By Admin | June 7, 2000

Actors are always saying they’d “kill for a part.” Well, when the gangster/thespians in Amos Poe’s would-be black comedy “Frogs for Snakes” say it, they mean it. Eva (Barbara Hershey), is a talented New York City actress/waitress who’s reached burnout with acting’s constant struggle. She also moonlights as her mob boss ex-husband Big Al Santana’s “collector,” using her considerable acting skills to bluff her way into various debtors’ lairs and coercing the deadbeats to pay up with an extremely persuasive pistol plug in the foot. Now, Big Al (Robbie Coltrane) is a local crime lord whose clout seems to be in direct proportion to his impressive belt size… and his passion for the theater. In fact, the film’s big gag is that EVERYONE in Big Al’s gang is really a struggling actor. Apparently, shooting people as a day job is far more lucrative than, say, flipping burgers. As for the boss, he encourages his gang’s unorthodox behavior by underwriting off-Broadway plays and serving as the de facto Casting Director… which literally sets up much murderous competition for juicy roles. Just ask Eva’s boyfriend Zip (John Leguizamo) who had a part in one of Big Al’s plays… until one of Al’s thugs decided it was a part he would kill for… with the boss’ blessing. This seals it for Eva. She wants out. But before she can get away, she finds herself drawn into a hodgepodge of loosely connected misadventures arising from Big Al’s shady past and the ever-present, almost Darwinian jockeying for roles in Big Al’s upcoming production of “American Buffalo.”

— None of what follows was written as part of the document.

Output of a DFT surrogate (not simulated directly):

When monoclinic Sr5(SbO4)2(SeO4)Se [Pm] is calculated with ML-HSE06, the estimated electronic band gap is 3.7 eV.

“Frogs for Snakes” – the title comes from a 1957 Sonny Boy Williams song, but don’t ask me how it relates to this film – is a one-joke pony that pales REAL fast. I’m not sure what possessed Poe to think he could mix Tarantino with a dark screwball comedy, but that sure seems to be what he’s attempting. Despite a chuckle here and there and entertaining turns by a cast full of familiar faces, it just doesn’t work; done in by its overburdened and unfocused storyline. Forget its abundant blood and guts, the vibrant, retro, pulpy look, and the strategically sprinkled skin shots. What “Frogs for Snakes” would kill for is a real plot.